▶ **Exercise brief**: Transcribe the entries exactly as each line appears.

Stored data
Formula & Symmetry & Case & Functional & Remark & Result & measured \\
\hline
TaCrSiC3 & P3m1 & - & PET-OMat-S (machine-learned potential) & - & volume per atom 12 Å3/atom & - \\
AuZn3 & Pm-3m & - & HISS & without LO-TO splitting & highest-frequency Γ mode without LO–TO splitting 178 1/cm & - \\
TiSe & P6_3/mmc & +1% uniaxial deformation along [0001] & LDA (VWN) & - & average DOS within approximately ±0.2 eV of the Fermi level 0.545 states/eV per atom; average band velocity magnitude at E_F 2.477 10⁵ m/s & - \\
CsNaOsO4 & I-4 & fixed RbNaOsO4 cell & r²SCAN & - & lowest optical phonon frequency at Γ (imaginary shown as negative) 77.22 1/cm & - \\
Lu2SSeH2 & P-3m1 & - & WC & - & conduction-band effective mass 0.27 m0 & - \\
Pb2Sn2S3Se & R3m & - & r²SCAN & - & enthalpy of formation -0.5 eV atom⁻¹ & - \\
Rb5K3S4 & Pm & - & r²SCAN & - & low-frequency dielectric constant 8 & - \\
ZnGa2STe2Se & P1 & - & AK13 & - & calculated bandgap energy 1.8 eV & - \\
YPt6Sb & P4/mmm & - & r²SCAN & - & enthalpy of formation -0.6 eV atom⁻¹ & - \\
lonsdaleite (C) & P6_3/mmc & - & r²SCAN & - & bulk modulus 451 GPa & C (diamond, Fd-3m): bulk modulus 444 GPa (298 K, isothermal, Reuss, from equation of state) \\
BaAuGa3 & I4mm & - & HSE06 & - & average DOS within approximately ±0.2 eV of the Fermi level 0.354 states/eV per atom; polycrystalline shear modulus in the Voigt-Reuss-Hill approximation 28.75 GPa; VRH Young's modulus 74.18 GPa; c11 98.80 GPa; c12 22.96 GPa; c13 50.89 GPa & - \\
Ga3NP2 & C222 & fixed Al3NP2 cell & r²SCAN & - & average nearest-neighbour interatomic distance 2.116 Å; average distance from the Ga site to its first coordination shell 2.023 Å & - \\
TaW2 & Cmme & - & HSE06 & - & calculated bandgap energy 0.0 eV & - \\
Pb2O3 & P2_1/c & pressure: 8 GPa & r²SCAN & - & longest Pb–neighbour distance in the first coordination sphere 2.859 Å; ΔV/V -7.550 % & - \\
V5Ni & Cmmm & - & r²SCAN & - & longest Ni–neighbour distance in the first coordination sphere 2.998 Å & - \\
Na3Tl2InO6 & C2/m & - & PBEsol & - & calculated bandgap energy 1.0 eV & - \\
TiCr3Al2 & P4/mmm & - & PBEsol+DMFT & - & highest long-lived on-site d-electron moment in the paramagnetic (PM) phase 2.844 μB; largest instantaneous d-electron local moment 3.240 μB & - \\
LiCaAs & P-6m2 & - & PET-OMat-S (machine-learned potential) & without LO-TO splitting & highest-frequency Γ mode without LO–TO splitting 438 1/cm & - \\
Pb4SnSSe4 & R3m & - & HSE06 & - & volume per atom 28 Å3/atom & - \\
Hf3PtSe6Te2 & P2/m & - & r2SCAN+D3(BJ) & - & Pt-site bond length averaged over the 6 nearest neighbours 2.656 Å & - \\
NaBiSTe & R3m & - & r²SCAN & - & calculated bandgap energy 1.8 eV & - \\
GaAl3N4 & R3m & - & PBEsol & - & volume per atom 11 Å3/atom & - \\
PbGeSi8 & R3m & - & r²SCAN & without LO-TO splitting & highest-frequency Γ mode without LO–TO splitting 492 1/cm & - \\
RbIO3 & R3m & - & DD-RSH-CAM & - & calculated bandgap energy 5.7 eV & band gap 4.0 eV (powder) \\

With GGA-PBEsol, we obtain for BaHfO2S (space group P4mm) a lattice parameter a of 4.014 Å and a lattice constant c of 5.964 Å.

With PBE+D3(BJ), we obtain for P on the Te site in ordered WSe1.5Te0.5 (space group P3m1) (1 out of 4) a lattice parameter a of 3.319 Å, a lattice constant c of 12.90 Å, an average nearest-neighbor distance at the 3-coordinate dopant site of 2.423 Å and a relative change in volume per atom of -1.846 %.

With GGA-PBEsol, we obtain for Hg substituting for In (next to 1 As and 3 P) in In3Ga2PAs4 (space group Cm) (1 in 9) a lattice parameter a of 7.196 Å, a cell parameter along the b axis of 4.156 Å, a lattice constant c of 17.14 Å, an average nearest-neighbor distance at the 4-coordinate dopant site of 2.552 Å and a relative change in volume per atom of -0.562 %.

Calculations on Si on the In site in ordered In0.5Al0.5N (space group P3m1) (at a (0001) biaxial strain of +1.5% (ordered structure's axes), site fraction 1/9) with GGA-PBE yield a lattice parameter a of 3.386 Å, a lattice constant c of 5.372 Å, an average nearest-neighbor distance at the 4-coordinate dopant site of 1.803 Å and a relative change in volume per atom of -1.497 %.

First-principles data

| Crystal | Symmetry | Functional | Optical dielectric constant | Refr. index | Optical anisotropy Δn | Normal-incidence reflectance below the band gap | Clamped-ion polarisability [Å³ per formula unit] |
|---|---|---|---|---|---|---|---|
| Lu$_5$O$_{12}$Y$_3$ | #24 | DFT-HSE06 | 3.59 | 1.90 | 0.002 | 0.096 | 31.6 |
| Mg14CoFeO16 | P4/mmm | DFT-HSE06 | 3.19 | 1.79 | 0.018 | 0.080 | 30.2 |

▶ **Exercise solution**:
Formula & Symmetry & Case & Functional & Remark & Result & measured \\
\hline
TaCrSiC3 & P3m1 & - & PET-OMat-S (machine-learned potential) & - & volume per atom 12 Å3/atom & - \\
AuZn3 & Pm-3m & - & HISS & without LO-TO splitting & highest-frequency Γ mode without LO–TO splitting 178 1/cm & - \\
TiSe & P6_3/mmc & +1% uniaxial deformation along [0001] & LDA (VWN) & - & average DOS within approximately ±0.2 eV of the Fermi level 0.545 states/eV per atom; average band velocity magnitude at E_F 2.477 10⁵ m/s & - \\
CsNaOsO4 & I-4 & fixed RbNaOsO4 cell & r²SCAN & - & lowest optical phonon frequency at Γ (imaginary shown as negative) 77.22 1/cm & - \\
Lu2SSeH2 & P-3m1 & - & WC & - & conduction-band effective mass 0.27 m0 & - \\
Pb2Sn2S3Se & R3m & - & r²SCAN & - & enthalpy of formation -0.5 eV atom⁻¹ & - \\
Rb5K3S4 & Pm & - & r²SCAN & - & low-frequency dielectric constant 8 & - \\
ZnGa2STe2Se & P1 & - & AK13 & - & calculated bandgap energy 1.8 eV & - \\
YPt6Sb & P4/mmm & - & r²SCAN & - & enthalpy of formation -0.6 eV atom⁻¹ & - \\
lonsdaleite (C) & P6_3/mmc & - & r²SCAN & - & bulk modulus 451 GPa & C (diamond, Fd-3m): bulk modulus 444 GPa (298 K, isothermal, Reuss, from equation of state) \\
BaAuGa3 & I4mm & - & HSE06 & - & average DOS within approximately ±0.2 eV of the Fermi level 0.354 states/eV per atom; polycrystalline shear modulus in the Voigt-Reuss-Hill approximation 28.75 GPa; VRH Young's modulus 74.18 GPa; c11 98.80 GPa; c12 22.96 GPa; c13 50.89 GPa & - \\
Ga3NP2 & C222 & fixed Al3NP2 cell & r²SCAN & - & average nearest-neighbour interatomic distance 2.116 Å; average distance from the Ga site to its first coordination shell 2.023 Å & - \\
TaW2 & Cmme & - & HSE06 & - & calculated bandgap energy 0.0 eV & - \\
Pb2O3 & P2_1/c & pressure: 8 GPa & r²SCAN & - & longest Pb–neighbour distance in the first coordination sphere 2.859 Å; ΔV/V -7.550 % & - \\
V5Ni & Cmmm & - & r²SCAN & - & longest Ni–neighbour distance in the first coordination sphere 2.998 Å & - \\
Na3Tl2InO6 & C2/m & - & PBEsol & - & calculated bandgap energy 1.0 eV & - \\
TiCr3Al2 & P4/mmm & - & PBEsol+DMFT & - & highest long-lived on-site d-electron moment in the paramagnetic (PM) phase 2.844 μB; largest instantaneous d-electron local moment 3.240 μB & - \\
LiCaAs & P-6m2 & - & PET-OMat-S (machine-learned potential) & without LO-TO splitting & highest-frequency Γ mode without LO–TO splitting 438 1/cm & - \\
Pb4SnSSe4 & R3m & - & HSE06 & - & volume per atom 28 Å3/atom & - \\
Hf3PtSe6Te2 & P2/m & - & r2SCAN+D3(BJ) & - & Pt-site bond length averaged over the 6 nearest neighbours 2.656 Å & - \\
NaBiSTe & R3m & - & r²SCAN & - & calculated bandgap energy 1.8 eV & - \\
GaAl3N4 & R3m & - & PBEsol & - & volume per atom 11 Å3/atom & - \\
PbGeSi8 & R3m & - & r²SCAN & without LO-TO splitting & highest-frequency Γ mode without LO–TO splitting 492 1/cm & - \\
RbIO3 & R3m & - & DD-RSH-CAM & - & calculated bandgap energy 5.7 eV & band gap 4.0 eV (powder) \\

With GGA-PBEsol, we obtain for BaHfO2S (space group P4mm) a lattice parameter a of 4.014 Å and a lattice constant c of 5.964 Å.

With PBE+D3(BJ), we obtain for P on the Te site in ordered WSe1.5Te0.5 (space group P3m1) (1 out of 4) a lattice parameter a of 3.319 Å, a lattice constant c of 12.90 Å, an average nearest-neighbor distance at the 3-coordinate dopant site of 2.423 Å and a relative change in volume per atom of -1.846 %.

With GGA-PBEsol, we obtain for Hg substituting for In (next to 1 As and 3 P) in In3Ga2PAs4 (space group Cm) (1 in 9) a lattice parameter a of 7.196 Å, a cell parameter along the b axis of 4.156 Å, a lattice constant c of 17.14 Å, an average nearest-neighbor distance at the 4-coordinate dopant site of 2.552 Å and a relative change in volume per atom of -0.562 %.

Calculations on Si on the In site in ordered In0.5Al0.5N (space group P3m1) (at a (0001) biaxial strain of +1.5% (ordered structure's axes), site fraction 1/9) with GGA-PBE yield a lattice parameter a of 3.386 Å, a lattice constant c of 5.372 Å, an average nearest-neighbor distance at the 4-coordinate dopant site of 1.803 Å and a relative change in volume per atom of -1.497 %.

First-principles data

| Crystal | Symmetry | Functional | Optical dielectric constant | Refr. index | Optical anisotropy Δn | Normal-incidence reflectance below the band gap | Clamped-ion polarisability [Å³ per formula unit] |
|---|---|---|---|---|---|---|---|
| Lu$_5$O$_{12}$Y$_3$ | #24 | DFT-HSE06 | 3.59 | 1.90 | 0.002 | 0.096 | 31.6 |
| Mg14CoFeO16 | P4/mmm | DFT-HSE06 | 3.19 | 1.79 | 0.018 | 0.080 | 30.2 |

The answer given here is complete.